WHAT TO PRODUCE:
Answer these questions from the SGCheck text below.
(a) What must be specified on the Valgrind command line to use the tool?
(b) What is SGCheck meant to find?
(c) What does the compiler attach when a source file is compiled with -g?

DOCUMENT SEGMENT:
┏━━
1<?xml version="1.0"?> <!-- -*- sgml -*- -->
2<!DOCTYPE chapter PUBLIC "-//OASIS//DTD DocBook XML V4.2//EN"
3          "http://www.oasis-open.org/docbook/xml/4.2/docbookx.dtd"
4[ <!ENTITY % vg-entities SYSTEM "../../docs/xml/vg-entities.xml"> %vg-entities; ]>
5
6
7<chapter id="sg-manual"
8         xreflabel="SGCheck: an experimental stack and global array overrun detector">
9  <title>SGCheck: an experimental stack and global array overrun detector</title>
10
11<para>To use this tool, you must specify
12<option>--tool=exp-sgcheck</option> on the Valgrind
13command line.</para>
14
15
16
17
18<sect1 id="sg-manual.overview" xreflabel="Overview">
19<title>Overview</title>
20
21<para>SGCheck is a tool for finding overruns of stack and global
22arrays.  It works by using a heuristic approach derived from an
23observation about the likely forms of stack and global array accesses.
24</para>
25
26</sect1>
27
28
29
30
31<sect1 id="sg-manual.options" xreflabel="SGCheck Command-line Options">
32<title>SGCheck Command-line Options</title>
33
34<para id="sg.opts.list">There are no SGCheck-specific command-line options at present.</para>
35<!--
36<para>SGCheck-specific command-line options are:</para>
37
38
39<variablelist id="sg.opts.list">
40</variablelist>
41-->
42
43</sect1>
44
45
46
47<sect1 id="sg-manual.how-works.sg-checks"
48       xreflabel="How SGCheck Works">
49<title>How SGCheck Works</title>
50
51<para>When a source file is compiled
52with <option>-g</option>, the compiler attaches DWARF3
53debugging information which describes the location of all stack and
54global arrays in the file.</para>
55
56<para>Checking of accesses to such arrays would then be relatively
57simple, if the compiler could also tell us which array (if any) each
58memory referencing instruction was supposed to access.  Unfortunately
59the DWARF3 debugging format does not provide a way to represent such
60information, so we have to resort to a heuristic technique to
61approximate it.  The key observation is that
62   <emphasis>
63   if a memory referencing instruction accesses inside a stack or
64   global array once, then it is highly likely to always access that
65   same array</emphasis>.</para>
66
67<para>To see how this might be useful, consider the following buggy
68fragment:</para>
69<programlisting><![CDATA[
70   { int i, a[10];  // both are auto vars
71     for (i = 0; i <= 10; i++)
┗━━
DATA SECTION:
┏━━
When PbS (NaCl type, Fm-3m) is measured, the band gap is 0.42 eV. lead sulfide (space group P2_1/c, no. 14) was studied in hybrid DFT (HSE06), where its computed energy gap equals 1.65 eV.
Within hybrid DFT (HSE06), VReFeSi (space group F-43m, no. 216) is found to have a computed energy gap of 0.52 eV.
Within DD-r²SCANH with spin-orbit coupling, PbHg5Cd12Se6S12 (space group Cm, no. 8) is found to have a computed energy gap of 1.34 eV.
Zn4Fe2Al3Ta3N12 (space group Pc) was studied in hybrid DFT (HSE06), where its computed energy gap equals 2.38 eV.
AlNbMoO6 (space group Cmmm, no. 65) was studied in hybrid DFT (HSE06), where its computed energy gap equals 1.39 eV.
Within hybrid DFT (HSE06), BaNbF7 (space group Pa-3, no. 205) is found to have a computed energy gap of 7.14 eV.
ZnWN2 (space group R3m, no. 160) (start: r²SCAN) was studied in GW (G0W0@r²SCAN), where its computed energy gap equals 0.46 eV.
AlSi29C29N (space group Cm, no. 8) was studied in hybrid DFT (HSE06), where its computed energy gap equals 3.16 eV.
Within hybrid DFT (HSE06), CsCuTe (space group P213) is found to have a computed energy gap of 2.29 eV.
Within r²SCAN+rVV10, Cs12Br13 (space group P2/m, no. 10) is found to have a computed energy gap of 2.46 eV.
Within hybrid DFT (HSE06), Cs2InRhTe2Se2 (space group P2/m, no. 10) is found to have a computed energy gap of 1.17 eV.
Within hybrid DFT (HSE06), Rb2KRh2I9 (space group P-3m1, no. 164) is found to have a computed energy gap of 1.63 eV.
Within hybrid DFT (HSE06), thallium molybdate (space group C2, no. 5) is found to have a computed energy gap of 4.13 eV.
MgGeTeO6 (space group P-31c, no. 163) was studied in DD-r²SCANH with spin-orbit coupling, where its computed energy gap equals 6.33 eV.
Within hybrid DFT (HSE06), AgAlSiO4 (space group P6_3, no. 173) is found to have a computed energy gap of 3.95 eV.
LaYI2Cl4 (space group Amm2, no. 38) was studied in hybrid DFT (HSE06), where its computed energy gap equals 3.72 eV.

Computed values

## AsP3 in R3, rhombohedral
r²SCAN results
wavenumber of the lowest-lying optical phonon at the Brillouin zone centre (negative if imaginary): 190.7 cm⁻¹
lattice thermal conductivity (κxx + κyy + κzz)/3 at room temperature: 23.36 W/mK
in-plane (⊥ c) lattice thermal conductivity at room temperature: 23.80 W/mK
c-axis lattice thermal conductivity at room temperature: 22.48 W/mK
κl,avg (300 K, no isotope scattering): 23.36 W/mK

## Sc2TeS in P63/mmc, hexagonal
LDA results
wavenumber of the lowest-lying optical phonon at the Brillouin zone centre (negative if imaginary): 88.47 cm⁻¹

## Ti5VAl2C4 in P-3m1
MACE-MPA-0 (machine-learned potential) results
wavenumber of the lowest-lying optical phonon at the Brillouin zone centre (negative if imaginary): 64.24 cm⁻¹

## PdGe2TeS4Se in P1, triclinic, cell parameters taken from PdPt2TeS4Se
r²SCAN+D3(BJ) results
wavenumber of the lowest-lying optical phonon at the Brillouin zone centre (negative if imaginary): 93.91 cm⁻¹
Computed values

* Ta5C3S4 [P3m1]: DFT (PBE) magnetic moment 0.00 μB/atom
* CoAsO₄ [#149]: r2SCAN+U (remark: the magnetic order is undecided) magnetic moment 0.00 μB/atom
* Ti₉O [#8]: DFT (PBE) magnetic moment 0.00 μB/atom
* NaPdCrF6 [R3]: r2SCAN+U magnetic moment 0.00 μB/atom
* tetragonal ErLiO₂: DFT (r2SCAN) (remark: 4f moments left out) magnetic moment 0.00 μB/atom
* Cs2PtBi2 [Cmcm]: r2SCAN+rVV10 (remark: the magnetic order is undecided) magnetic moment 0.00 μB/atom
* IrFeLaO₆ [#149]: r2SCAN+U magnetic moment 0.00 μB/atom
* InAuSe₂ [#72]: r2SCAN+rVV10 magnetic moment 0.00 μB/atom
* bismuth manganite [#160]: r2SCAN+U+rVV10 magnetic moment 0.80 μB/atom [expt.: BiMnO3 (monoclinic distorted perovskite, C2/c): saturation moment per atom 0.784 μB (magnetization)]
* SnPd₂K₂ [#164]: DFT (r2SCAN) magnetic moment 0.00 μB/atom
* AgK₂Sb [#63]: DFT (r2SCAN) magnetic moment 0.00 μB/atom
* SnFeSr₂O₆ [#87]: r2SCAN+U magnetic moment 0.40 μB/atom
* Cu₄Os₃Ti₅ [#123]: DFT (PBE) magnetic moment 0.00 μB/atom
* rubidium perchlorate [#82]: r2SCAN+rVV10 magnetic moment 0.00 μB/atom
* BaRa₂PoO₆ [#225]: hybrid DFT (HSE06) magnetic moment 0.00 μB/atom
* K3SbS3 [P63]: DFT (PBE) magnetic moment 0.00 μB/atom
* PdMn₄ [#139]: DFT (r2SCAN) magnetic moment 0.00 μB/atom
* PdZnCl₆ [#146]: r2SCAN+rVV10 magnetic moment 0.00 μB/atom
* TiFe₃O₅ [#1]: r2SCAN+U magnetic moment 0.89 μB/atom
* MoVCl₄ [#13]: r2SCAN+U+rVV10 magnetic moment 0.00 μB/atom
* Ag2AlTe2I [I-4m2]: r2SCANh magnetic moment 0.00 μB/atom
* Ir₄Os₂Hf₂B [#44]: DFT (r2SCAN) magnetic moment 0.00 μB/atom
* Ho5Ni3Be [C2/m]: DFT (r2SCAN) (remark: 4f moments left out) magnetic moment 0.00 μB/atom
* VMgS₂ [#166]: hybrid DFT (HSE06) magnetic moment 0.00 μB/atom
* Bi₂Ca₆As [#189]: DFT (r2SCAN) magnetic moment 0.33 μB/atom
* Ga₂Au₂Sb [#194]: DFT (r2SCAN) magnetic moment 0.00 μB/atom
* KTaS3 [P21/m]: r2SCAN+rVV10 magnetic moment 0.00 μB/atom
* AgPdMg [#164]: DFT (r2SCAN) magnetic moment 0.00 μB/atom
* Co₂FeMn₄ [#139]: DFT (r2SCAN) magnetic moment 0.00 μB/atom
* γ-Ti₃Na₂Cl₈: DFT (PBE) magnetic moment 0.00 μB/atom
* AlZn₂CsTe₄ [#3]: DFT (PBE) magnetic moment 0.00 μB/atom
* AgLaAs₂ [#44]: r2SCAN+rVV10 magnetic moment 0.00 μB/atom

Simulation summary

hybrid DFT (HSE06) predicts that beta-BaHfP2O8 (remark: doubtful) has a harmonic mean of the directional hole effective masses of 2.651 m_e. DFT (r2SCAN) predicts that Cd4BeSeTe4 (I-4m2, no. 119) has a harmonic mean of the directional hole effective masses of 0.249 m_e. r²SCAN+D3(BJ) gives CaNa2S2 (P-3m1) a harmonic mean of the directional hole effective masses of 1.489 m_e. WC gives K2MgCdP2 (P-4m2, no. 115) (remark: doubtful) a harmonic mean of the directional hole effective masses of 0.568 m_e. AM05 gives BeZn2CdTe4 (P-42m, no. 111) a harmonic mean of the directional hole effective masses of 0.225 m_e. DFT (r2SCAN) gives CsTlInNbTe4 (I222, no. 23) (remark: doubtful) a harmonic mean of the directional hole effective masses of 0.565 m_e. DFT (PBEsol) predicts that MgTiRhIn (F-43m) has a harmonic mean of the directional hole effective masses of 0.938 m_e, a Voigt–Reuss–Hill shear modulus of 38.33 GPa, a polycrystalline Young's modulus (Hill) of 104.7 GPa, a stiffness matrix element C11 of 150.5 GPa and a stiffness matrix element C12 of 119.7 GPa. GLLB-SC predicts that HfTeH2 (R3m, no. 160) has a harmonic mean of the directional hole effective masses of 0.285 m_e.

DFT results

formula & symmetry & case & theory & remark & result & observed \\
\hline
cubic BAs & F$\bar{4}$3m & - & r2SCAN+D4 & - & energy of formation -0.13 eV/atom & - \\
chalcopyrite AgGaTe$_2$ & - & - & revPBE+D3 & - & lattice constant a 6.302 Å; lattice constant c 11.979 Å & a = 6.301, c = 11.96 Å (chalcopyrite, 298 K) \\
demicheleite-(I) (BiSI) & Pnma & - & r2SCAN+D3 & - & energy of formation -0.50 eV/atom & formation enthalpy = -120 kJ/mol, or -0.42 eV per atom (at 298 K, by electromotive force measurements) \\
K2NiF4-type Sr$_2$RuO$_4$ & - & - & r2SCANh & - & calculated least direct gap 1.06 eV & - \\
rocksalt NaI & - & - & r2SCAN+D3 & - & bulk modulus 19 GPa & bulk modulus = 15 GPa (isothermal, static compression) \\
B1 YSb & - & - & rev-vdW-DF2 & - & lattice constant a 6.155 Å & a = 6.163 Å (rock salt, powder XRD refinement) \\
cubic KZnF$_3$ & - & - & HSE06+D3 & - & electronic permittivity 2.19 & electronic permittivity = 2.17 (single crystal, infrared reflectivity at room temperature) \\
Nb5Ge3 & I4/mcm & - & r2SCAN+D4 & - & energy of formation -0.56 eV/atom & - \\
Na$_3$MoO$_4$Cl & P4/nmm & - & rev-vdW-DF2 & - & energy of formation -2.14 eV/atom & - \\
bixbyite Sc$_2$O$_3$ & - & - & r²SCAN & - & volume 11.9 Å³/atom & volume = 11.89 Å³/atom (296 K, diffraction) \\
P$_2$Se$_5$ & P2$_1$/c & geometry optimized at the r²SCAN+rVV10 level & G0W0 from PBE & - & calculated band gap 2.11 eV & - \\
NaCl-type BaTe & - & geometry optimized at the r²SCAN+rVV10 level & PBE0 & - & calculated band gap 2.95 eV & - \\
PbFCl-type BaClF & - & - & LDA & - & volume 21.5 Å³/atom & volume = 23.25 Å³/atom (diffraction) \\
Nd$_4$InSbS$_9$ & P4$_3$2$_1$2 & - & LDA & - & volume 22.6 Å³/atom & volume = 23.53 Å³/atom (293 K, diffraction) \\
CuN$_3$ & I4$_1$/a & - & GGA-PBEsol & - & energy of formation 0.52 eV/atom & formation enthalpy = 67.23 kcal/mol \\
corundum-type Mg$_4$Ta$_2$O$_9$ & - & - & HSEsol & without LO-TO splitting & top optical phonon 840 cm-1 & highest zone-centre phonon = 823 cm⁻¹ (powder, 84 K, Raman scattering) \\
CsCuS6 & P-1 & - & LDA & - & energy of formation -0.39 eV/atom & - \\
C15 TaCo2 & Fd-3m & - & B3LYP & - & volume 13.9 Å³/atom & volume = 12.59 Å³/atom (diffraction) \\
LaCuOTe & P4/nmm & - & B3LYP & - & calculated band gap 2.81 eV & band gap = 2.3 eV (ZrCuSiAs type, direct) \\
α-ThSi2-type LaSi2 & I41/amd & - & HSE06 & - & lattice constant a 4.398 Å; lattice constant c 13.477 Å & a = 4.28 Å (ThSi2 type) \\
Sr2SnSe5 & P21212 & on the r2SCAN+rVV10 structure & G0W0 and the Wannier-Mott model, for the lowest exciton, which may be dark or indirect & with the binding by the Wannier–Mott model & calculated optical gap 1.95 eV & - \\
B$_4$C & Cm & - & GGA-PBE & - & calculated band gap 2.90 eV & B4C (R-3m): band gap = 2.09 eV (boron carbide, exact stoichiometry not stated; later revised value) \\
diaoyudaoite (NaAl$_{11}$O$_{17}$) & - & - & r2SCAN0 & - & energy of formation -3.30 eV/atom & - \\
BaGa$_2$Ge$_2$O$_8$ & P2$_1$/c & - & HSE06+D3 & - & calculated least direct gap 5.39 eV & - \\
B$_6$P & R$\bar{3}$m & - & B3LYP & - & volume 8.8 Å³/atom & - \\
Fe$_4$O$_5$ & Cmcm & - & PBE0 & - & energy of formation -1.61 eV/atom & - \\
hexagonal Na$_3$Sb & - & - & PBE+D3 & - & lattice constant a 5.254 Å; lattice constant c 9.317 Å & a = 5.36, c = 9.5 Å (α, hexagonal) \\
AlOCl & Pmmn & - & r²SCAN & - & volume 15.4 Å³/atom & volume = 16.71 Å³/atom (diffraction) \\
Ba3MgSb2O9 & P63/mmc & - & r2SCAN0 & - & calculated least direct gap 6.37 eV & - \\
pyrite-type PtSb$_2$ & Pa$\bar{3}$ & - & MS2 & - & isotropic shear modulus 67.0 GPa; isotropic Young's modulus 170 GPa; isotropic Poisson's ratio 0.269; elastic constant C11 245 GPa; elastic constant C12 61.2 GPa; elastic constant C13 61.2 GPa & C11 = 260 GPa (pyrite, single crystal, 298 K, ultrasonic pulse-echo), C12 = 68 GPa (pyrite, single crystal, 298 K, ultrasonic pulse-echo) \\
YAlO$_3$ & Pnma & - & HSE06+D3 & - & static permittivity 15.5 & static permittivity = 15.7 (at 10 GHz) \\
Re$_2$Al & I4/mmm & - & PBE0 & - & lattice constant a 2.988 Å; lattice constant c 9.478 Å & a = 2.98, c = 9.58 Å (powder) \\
┗━━
┏━━
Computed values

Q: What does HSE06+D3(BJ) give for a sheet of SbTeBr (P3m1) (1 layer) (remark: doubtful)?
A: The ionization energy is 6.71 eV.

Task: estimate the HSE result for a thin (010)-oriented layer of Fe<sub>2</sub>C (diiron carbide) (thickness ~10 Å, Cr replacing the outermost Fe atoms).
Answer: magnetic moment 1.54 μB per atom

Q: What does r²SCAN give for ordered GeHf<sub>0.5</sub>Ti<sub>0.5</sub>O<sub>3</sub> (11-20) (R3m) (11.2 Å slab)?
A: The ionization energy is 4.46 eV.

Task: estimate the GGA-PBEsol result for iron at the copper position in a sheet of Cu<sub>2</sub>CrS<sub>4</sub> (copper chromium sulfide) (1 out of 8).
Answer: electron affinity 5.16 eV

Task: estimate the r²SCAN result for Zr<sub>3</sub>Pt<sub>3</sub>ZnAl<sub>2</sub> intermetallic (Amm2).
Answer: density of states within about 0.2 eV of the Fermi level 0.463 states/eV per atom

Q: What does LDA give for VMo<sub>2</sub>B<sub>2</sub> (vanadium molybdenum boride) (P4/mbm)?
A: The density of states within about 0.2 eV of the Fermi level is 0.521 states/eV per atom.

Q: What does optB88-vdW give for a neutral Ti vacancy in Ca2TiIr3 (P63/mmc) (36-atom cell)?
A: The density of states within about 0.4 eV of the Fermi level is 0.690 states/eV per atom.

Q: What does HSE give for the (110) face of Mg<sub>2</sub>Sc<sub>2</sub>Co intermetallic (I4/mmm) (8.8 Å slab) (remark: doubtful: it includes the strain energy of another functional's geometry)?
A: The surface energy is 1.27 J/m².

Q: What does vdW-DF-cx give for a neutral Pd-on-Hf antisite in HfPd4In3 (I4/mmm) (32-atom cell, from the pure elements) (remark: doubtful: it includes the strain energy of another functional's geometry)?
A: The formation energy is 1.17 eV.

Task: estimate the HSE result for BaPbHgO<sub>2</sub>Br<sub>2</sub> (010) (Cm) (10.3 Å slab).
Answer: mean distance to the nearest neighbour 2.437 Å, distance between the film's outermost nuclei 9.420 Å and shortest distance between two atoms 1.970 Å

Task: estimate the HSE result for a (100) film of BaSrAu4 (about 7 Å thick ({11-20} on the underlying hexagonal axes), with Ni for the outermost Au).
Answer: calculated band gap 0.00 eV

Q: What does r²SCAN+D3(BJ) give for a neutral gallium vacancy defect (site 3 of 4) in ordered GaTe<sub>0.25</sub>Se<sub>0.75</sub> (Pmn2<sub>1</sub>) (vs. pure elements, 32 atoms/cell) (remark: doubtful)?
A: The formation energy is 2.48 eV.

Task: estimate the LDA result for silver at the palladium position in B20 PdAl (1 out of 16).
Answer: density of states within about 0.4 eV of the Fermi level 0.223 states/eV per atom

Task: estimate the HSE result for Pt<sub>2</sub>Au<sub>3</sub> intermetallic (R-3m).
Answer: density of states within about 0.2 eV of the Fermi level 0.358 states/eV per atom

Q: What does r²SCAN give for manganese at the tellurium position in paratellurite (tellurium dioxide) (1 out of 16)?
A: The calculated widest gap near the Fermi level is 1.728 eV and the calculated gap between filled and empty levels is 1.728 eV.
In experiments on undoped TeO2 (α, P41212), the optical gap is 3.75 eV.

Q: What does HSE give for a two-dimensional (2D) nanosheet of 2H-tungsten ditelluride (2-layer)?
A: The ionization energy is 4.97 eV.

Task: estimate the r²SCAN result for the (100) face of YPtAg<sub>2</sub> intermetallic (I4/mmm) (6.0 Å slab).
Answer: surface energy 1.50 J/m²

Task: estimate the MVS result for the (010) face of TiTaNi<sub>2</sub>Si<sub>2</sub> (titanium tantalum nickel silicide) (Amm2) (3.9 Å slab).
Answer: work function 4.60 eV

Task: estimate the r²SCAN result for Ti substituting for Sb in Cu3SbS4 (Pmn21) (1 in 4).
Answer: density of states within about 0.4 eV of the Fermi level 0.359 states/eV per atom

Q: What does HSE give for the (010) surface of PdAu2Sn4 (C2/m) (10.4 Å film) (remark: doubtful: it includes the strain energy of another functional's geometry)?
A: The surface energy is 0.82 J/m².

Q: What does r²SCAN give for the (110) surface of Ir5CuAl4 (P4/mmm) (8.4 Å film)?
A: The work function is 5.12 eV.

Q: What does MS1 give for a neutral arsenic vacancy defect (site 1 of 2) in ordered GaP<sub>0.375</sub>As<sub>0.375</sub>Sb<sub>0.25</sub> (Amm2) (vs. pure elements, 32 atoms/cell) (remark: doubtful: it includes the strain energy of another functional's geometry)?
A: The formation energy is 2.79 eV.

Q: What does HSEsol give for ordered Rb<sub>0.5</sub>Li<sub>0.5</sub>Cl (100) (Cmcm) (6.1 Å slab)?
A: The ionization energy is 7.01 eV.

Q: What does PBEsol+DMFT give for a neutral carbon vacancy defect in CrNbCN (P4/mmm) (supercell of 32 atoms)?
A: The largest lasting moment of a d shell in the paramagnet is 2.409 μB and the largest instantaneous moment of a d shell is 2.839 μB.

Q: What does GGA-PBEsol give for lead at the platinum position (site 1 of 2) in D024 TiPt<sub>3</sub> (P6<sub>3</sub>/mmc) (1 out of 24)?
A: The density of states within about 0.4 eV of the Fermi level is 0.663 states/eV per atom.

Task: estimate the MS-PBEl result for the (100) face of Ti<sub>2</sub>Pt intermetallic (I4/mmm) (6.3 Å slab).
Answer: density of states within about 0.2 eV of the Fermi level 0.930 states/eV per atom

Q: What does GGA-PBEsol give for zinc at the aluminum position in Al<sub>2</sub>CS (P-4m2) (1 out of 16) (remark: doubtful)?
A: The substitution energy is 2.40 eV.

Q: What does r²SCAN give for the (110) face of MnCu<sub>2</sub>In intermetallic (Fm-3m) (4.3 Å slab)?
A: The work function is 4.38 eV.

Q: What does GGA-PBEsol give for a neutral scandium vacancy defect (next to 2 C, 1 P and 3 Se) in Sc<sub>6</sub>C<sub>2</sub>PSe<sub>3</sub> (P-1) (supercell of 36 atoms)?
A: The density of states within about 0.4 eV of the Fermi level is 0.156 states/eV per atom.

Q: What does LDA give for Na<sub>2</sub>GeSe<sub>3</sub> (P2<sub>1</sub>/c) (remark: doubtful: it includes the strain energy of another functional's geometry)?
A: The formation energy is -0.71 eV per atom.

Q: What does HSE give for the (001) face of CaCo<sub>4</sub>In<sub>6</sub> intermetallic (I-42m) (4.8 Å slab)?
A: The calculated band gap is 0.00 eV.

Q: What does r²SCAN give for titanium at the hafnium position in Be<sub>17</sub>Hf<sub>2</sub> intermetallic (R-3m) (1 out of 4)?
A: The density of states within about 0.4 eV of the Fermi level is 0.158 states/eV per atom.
┗━━
┏━━
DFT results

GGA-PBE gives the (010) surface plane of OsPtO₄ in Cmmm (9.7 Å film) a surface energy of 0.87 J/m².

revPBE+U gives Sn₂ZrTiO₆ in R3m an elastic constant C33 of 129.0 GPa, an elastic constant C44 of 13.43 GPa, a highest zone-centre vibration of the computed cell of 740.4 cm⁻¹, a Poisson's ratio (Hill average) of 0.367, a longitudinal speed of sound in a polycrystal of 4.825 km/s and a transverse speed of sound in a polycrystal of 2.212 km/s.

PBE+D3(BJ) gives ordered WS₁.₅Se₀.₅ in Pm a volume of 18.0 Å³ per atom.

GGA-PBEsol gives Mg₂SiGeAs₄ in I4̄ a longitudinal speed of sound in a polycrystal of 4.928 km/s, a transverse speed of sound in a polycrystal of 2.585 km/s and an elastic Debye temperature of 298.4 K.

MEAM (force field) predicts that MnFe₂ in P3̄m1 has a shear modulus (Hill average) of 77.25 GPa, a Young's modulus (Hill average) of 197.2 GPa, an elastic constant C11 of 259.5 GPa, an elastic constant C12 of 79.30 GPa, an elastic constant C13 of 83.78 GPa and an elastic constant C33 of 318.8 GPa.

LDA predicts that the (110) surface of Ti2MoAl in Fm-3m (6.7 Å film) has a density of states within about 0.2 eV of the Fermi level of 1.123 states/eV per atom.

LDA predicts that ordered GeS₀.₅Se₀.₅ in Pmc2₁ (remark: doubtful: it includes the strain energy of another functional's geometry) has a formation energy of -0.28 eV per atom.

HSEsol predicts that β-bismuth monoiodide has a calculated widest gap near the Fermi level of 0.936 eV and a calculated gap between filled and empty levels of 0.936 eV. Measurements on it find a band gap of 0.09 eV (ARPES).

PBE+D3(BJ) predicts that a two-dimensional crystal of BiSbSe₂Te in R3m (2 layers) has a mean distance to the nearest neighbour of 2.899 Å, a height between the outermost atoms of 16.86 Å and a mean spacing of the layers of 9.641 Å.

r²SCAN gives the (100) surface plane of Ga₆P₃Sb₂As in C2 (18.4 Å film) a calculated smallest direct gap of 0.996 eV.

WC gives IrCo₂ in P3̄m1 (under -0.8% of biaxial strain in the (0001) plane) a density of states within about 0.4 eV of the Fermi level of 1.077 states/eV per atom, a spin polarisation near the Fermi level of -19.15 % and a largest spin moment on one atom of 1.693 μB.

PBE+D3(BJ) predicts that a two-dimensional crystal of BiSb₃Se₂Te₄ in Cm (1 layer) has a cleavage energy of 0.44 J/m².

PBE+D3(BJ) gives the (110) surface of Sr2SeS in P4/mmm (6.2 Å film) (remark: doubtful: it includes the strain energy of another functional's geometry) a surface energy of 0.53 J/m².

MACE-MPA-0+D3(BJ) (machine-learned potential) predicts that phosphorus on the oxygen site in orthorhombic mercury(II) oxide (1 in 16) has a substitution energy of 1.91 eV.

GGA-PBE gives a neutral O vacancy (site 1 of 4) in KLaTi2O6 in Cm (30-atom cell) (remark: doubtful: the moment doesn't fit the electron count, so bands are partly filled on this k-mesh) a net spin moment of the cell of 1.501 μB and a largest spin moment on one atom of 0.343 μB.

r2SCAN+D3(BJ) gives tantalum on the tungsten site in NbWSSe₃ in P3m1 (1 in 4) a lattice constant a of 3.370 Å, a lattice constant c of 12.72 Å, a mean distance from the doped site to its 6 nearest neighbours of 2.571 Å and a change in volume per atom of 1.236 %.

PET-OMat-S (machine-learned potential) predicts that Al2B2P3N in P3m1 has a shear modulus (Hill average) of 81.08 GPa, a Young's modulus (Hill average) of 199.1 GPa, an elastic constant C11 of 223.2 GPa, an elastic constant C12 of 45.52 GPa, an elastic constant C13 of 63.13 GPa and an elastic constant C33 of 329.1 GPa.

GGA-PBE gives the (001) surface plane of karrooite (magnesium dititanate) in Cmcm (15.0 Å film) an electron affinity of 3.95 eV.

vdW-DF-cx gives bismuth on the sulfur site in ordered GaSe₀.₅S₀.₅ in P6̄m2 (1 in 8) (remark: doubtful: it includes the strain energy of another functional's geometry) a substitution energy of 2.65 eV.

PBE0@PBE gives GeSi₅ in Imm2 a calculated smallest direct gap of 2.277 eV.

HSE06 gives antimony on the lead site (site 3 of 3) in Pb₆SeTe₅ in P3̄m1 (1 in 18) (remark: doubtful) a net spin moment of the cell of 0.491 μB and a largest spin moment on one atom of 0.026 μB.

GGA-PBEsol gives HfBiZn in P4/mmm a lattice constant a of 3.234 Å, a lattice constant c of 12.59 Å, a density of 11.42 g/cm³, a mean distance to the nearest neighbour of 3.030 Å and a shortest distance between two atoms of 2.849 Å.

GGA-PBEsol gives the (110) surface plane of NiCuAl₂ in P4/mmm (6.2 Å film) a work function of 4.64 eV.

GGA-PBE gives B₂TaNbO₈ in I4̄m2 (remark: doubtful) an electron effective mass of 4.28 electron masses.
┗━━
SOLUTION FOR THIS EXERCISE:
(a) --tool=exp-sgcheck
(b) Overruns of stack and global arrays.
(c) DWARF3 debugging information, which describes the location of all stack and global arrays in the file.